Professor Lee Martin McDonald

President Emeritus and Professor of New Testament Studies, Acadia Divinity College, Nova Scotia

President Emeritus and Professor of New Testament Studies, Acadia Divinity College, Nova Scotia

Why did you choose to study at New College? 

I had planned to go to Princeton, but I was encouraged to read Hugh Anderson’s book, Jesus and Christian Origins (Oxford, 1963) and that did it for me. It was the best book I had read on the subject and I wanted to study with him. I was fortunate that he was willing to welcome me and mentor me.

Coming to the European-British style of education was quite a change for me and it took me a while to learn how to negotiate my way into the new way of study. I loved how helpful folks were helping me adjust. What stands out especially was the friendliness of the people in Scotland their willing to welcome my wife and me often in their homes and often for a meal. We still have contacts with the folks we met while students. My wife loved the evening classes for spouses taught by retired faculty (she loved James Stewart’s classes and got me to attend some of his classes). Years later we were blessed to entertain James (JB) Torrance in our home in California years later when he was a visiting professor near us.


What has been your career path?

After finishing my residence time in Edinburgh, I returned to the States and began a teaching career. I was able to join my love for the church and for academic inquiry over the years and spent my career in pastoral ministry and as a professor of New Testament Studies. After teaching and pastoring for a number of years, I continued my education at Harvard University studying under Helmut Koester. I finished my full-time career as a president of a theological seminary, but I have taught courses and given many lectures in various institutions ever since in Europe (Rome, Budapest, Athens, Moscow), Israel, Canada, and the USA.

Several in Edinburgh encouraged me to begin writing for publication soon after graduation and I have been able to author and edit 31 books* and around 160 refereed articles and essays on canon formation and Old and New Testament issues.

I continue to write, give lectures at universities, but also preach and teach in churches (Presbyterian, Baptist, Methodist, Lutheran, and many others). I feared that after retirement I would be ignored and have little to do, but that has not been the case for me and I greatly enjoy the continuing opportunities.

The title of my forthcoming volume with John J. Collins and Craig A. Evans is: Ancient Jewish and Christian Scriptures: New Developments in Canon Controversy (Westminster John Knox Press, 2019 or 2020). 


Any advice for current or potential students?

Of course, study hard, learn your languages that are necessary to do your research (in my field that is German, French, Hebrew, Greek, Latin, but I wish I had studied both Syriac and Coptic as well).
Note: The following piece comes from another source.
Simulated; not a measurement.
{"material": "amorphous Ge₄₂Te₅₈", "family": "infrared chalcogenide glasses", "design": {"base": "Ge", "second": "Te", "second_percent": 58, "third": null, "third_percent": 0, "fourth": null, "fourth_percent": 0}, "nominal_atomic_percent": {"Ge": 42.0, "Te": 58.0}, "method": "One cell of this glass, which learned potentials quenched from the melt and DFT then relaxed. One cell's values scatter about the glass's. The melts were cooled under a load, which was chosen to bring six trial glasses near their measured densities. So fast a quench leaves more disorder than a real glass has, and the composition may really crystallise or unmix. VASP then calculated the cells in r²SCAN+rVV10 at one k-point, without spin. A cell counts as relaxed if no force is over 0.15 eV/Å. A learned potential proposes how the ions follow a strain or a field, and directions in which it slides are pinned. That can leave one cell's modulus a fifth too high. The moduli are Voigt's averages, an upper bound. Neighbours are counted within 0.4 Å of the sum of their covalent radii but not across four-membered rings, and their means are over the atoms. The mean bond length averages each kind of bond's median. The formation energy is from the elements' crystals and molecules, whose runs had their own cutoff and k-meshes, with no correction. The electrons' responses are plain r²SCAN's. The spectrum is of independent electrons on a finer mesh, with the empty bands raised by HSE06's shift. Tauc's line is fitted where α is 100,000 to 400,000 per cm. The index is at 1550 nm, from that spectrum alone. The index leaves out the defects' absorption, below the Tauc gap or under 0.25 eV in r²SCAN. A nearly gapless cell's index can be a fifth from the others'.", "check_against_measurements": {"summary": "Against measurements on chalcogenide films and glasses, this method's mean error, and its root-mean-square error in a change, were: density 3% low and 4% (32 cases, and 1 with no value); Young's modulus 14% low and 20% (32 cases); index 7% high and 11% (18 cases); dielectric constant κ 4% high and 24% (8 cases, and 2 with no value); Tauc gap 22% low and 29% (27 cases). Over amorphous materials of all sorts, they were 1% high and 2% for 50 bond lengths, and 1% high and 13% for 53 coordination numbers. Between like materials the Tauc gap did no better than predicting no change. There were too few cases to judge dielectric constant κ. No formation energy or thermal conductivity was compared.", "properties": {"density": {"bar": "met", "least_change_taken_as_resolved": "10%"}, "Young's modulus": {"bar": "missed, with an error in a change of 20%, against a bar of 13% and 44% for predicting no change", "least_change_taken_as_resolved": "22%"}, "refractive index": {"bar": "missed, with an error in a change of 11%, against a bar of 3.5% and 22% for predicting no change", "least_change_taken_as_resolved": "13%"}, "mean bond length": {"bar": "missed, with an error in a change of 2.7% among films, against a bar of 2% and 22% for predicting no change", "least_change_taken_as_resolved": "4%"}, "mean coordination number": {"bar": "missed, with an error in a change of 13% (15% among films), against a bar of 10% and 69% for predicting no change", "least_change_taken_as_resolved": "17%"}}, "failed": {"Tauc gap, between like materials": "an error in a change of 29%, against a bar of 9% and 24% for predicting no change"}}, "atoms_in_the_cell": {"Ge": 42, "Te": 58}, "density_g_per_cm3": 5.732, "youngs_modulus_gpa": 32.902, "mean_coordination": 2.88, "mean_bond_length_angstrom": 2.744, "formation_energy_ev_per_atom": 0.045, "refractive_index": 4.939, "bulk_modulus_gpa": 23.399, "shear_modulus_gpa": 12.998, "hse06_gap_between_levels_at_gamma_ev": 0.342, "failures": ["It gave no response to a field. Its gap in r²SCAN is under 0.25 eV, which is too narrow for a finite field."], "structure_from_the_learned_potential": {"cubic_cell_side_angstrom": 14.4, "positions_angstrom": {"Ge": [[10.556, 10.805, 10.114], [8.523, 12.704, 1.841], [1.933, 2.972, 8.939], [2.687, 2.708, 12.236], [11.586, 5.712, 6.885], [1.071, 6.942, 8.765], [1.09, 12.366, 14.315], [6.842, 10.059, 8.447], [6.695, 4.501, 0.84], [13.304, 8.103, 2.049], [2.951, 2.128, 5.537], [7.13, 1.532, 4.982], [2.5, 10.207, 8.515], [10.95, 14.272, 4.218], [14.314, 9.242, 5.455], [13.198, 10.06, 7.48], [0.175, 5.372, 12.965], [9.852, 0.318, 10.849], [8.21, 3.912, 11.257], [11.217, 8.871, 4.707], [9.554, 6.255, 2.67], [10.979, 5.116, 13.939], [8.778, 7.622, 11.267], [3.016, 13.256, 1.3], [5.534, 3.353, 8.338], [0.014, 0.742, 3.239], [4.968, 11.814, 0.562], [12.432, 3.378, 10.247], [5.077, 5.539, 4.662], [2.53, 2.945, 1.951], [8.781, 1.828, 14.333], [7.861, 11.262, 12.543], [4.046, 11.052, 11.574], [11.897, 11.829, 13.934], [5.859, 12.548, 4.982], [6.033, 9.074, 4.938], [13.568, 2.133, 6.457], [7.729, 6.234, 8.113], [9.714, 2.648, 7.689], [5.86, 8.282, 14.155], [0.043, 10.662, 11.099], [2.911, 5.394, 1.343]], "Te": [[7.778, 1.687, 9.765], [12.984, 8.071, 9.103], [4.08, 10.766, 4.277], [14.202, 3.065, 14.121], [7.803, 10.89, 5.777], [4.052, 1.634, 10.246], [10.612, 11.956, 3.126], [0.462, 11.812, 8.404], [2.377, 13.8, 3.765], [11.78, 1.068, 8.948], [10.228, 4.965, 9.247], [0.239, 1.691, 11.737], [13.498, 13.916, 0.47], [13.949, 4.343, 8.193], [2.415, 8.664, 10.57], [12.172, 5.111, 1.817], [11.102, 11.481, 7.332], [2.924, 6.815, 3.496], [10.75, 2.69, 12.844], [13.34, 6.942, 4.679], [6.552, 14.082, 2.886], [4.741, 5.77, 13.838], [8.425, 12.423, 9.994], [14.104, 10.127, 14.016], [6.409, 9.062, 11.501], [3.564, 9.695, 14.326], [7.462, 4.124, 6.324], [6.685, 7.268, 3.088], [9.342, 13.703, 13.96], [3.52, 1.137, 0.101], [1.174, 7.013, 0.283], [1.482, 0.767, 7.488], [11.192, 3.466, 5.45], [1.782, 12.718, 11.794], [10.466, 8.743, 2.098], [2.007, 5.244, 11.141], [6.042, 5.38, 10.108], [6.582, 2.625, 13.255], [5.54, 7.838, 7.231], [2.216, 8.508, 6.509], [3.332, 4.475, 7.124], [9.165, 0.102, 6.113], [11.538, 1.646, 2.377], [5.413, 0.163, 6.618], [9.327, 8.566, 8.724], [14.37, 10.471, 3.225], [8.632, 6.243, 14.153], [8.93, 2.73, 2.395], [12.379, 6.549, 12.248], [13.233, 13.878, 5.353], [4.459, 11.836, 8.756], [9.486, 6.969, 5.494], [12.32, 12.553, 11.329], [4.942, 3.203, 3.21], [10.226, 9.479, 12.583], [7.233, 10.528, 1.297], [5.584, 13.071, 12.721], [0.609, 3.23, 4.378]]}}, "structure_relaxed_by_dft": {"cubic_cell_side_angstrom": 14.466, "positions_angstrom": {"Ge": [[10.721, 10.923, 10.237], [8.581, 12.698, 1.792], [2.007, 3.097, 8.989], [2.691, 2.889, 12.457], [11.686, 5.798, 6.953], [1.057, 7.066, 8.925], [1.076, 12.365, 14.406], [6.94, 10.113, 8.423], [6.671, 4.414, 0.928], [13.36, 8.235, 1.994], [2.924, 2.153, 5.615], [7.195, 1.458, 4.932], [2.539, 10.265, 8.569], [10.997, 14.338, 4.282], [14.429, 9.293, 5.437], [13.203, 10.115, 7.427], [0.17, 5.484, 13.017], [9.911, 0.283, 10.827], [8.258, 3.862, 11.285], [11.17, 8.806, 4.728], [9.482, 6.408, 2.446], [11.055, 5.105, 13.91], [8.72, 7.79, 11.376], [3.038, 13.183, 1.369], [5.626, 3.363, 8.33], [0.056, 0.628, 3.259], [5.043, 11.777, 0.655], [12.593, 3.44, 10.301], [5.131, 5.437, 4.663], [2.509, 2.891, 2.018], [8.818, 1.85, 14.419], [7.801, 11.307, 12.6], [4.021, 11.179, 11.62], [11.91, 11.938, 14.031], [5.935, 12.588, 4.933], [6.04, 9.101, 4.929], [13.542, 2.092, 6.589], [7.913, 6.259, 8.033], [9.809, 2.697, 7.691], [5.828, 8.248, 14.262], [0.008, 10.792, 11.093], [2.794, 5.366, 1.435]], "Te": [[7.854, 1.648, 9.743], [12.953, 8.116, 9.074], [4.043, 10.837, 4.403], [14.231, 3.195, 14.236], [7.875, 10.89, 5.696], [4.03, 1.841, 10.384], [10.664, 12.03, 3.17], [0.461, 11.854, 8.397], [2.432, 13.791, 3.817], [11.949, 1.147, 8.936], [10.312, 4.961, 9.283], [0.255, 1.791, 11.861], [13.562, 13.967, 0.578], [14.086, 4.447, 8.194], [2.389, 8.799, 10.716], [12.167, 5.17, 1.768], [11.168, 11.682, 7.473], [2.951, 6.772, 3.592], [10.847, 2.63, 12.876], [13.398, 7.013, 4.635], [6.587, 14.096, 2.747], [4.698, 5.728, 14.034], [8.487, 12.434, 10.077], [14.084, 10.162, 14.082], [6.338, 9.096, 11.565], [3.575, 9.693, 14.463], [7.456, 4.049, 6.268], [6.669, 7.261, 3.01], [9.372, 13.764, 13.975], [3.46, 0.99, 0.142], [1.18, 7.101, 0.332], [1.526, 0.845, 7.591], [11.365, 3.542, 5.461], [1.766, 12.807, 11.868], [10.49, 8.857, 2.059], [2.06, 5.312, 11.208], [6.216, 5.393, 10.071], [6.55, 2.619, 13.362], [5.62, 7.843, 7.245], [2.201, 8.49, 6.588], [3.443, 4.544, 7.131], [9.227, 0.11, 6.179], [11.53, 1.569, 2.37], [5.477, 0.069, 6.611], [9.321, 8.604, 8.828], [0.052, 10.502, 3.168], [8.67, 6.186, 14.088], [8.987, 2.868, 2.403], [12.426, 6.639, 12.267], [13.299, 13.885, 5.379], [4.45, 11.977, 8.891], [9.503, 6.803, 5.428], [12.403, 12.759, 11.455], [4.987, 3.168, 3.107], [10.191, 9.598, 12.728], [7.362, 10.45, 1.289], [5.543, 13.157, 12.868], [0.648, 3.174, 4.331]]}}, "run_times": ["melt and quench on a learned NEP in LAMMPS, and an anneal on PET-MAD-S 1.6, 6 runs (100 atoms): 656 to 902 s each on 4 vCPUs (Intel Xeon).", "r²SCAN+rVV10 relaxation in VASP, 6 runs (100 atoms): 395 to 958 s each on 16 vCPUs (AMD EPYC, Intel Xeon).", "r²SCAN response to a field in VASP (100 atoms): 2,610 s on 16 vCPUs (AMD EPYC).", "r²SCAN+rVV10 force constants in VASP (100 atoms): 658 s on 16 vCPUs (Intel Xeon).", "r²SCAN+rVV10 elastic constants in VASP, 6 runs (100 atoms): 773 to 1,177 s each on 16 vCPUs (AMD EPYC, Intel Xeon).", "HSE06 levels in VASP, 4 runs (100 atoms): 123 to 243 s each on 16 vCPUs (AMD EPYC, Intel Xeon).", "r²SCAN optical spectrum in VASP, 4 runs (100 atoms): 327 to 457 s each on 16 vCPUs (AMD EPYC, Intel Xeon).", "r²SCAN response to a field in VASP, with no result, 3 runs: 69 to 143 s each on 16 vCPUs (AMD EPYC, Intel Xeon)."]}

I would encourage students to stay focused on a subject that you really like and pursue it with passion.

[For those trying to decide decide between a career in the Church or academia]: While we need to branch out sufficiently to see how your primary subject of interest is connected to other related fields, by all means stay focused for your first five or ten years in one particular area offering articles on it to journals and individual volumes, and continue researching that area. Before long you will be known for your focus and many will begin quoting your work and even giving some positive reviews. That all makes it easier to publish larger works and get invited to participate in various conferences and writing projects. That helps in your advancement in your field of inquiry and ability for promotion in your institution.

Finally, never get far away from your church! Far too many ignore the church after getting a teaching post. The church will be a wonderful resource of affirmation and opportunity to you in your pastoral and academic journey. It is always amazing how people in the church raise questions to us that we had not considered in our previous academic inquiry. I might add that we should never use the church as simply a place to get a salary and until we get an invitation to teach in an institution, but it is a great opportunity to fall in love with the people and do our best to minister to them with warmth, love, and grace.

I am honored that persons in churches that I served years ago still contact me and address me as “Pastor Lee.” You will never regret going into the church if your motivation is to love people and desire to advance the mission of the church. If no academic position is available, the church is a great place to practice our theology and academic studies.

I need only remind students that Karl Barth’s journey began to blossom while he was pastor and wrote his volume on Romans. That is similar to William Barclay, and even Albert Schweitzer. We will never be sorry if we serve with a whole heart in the church. My earliest writings began while I was a pastor and from there was invited to give academic papers and serve in leadership roles both in theological education as well as in my denomination.

My bottom line, love what you are doing NOW, but continue writing and stay connected to the academy and the church by being involved in professional conferences in both areas. That can be a sacrifice financially (most churches are not interested in paying their pastors to attend academic conferences), but the sacrifices will eventually pay off. Staying up in your specific fields of inquiry is a great way to take a break from an otherwise very full and exhausting ministry.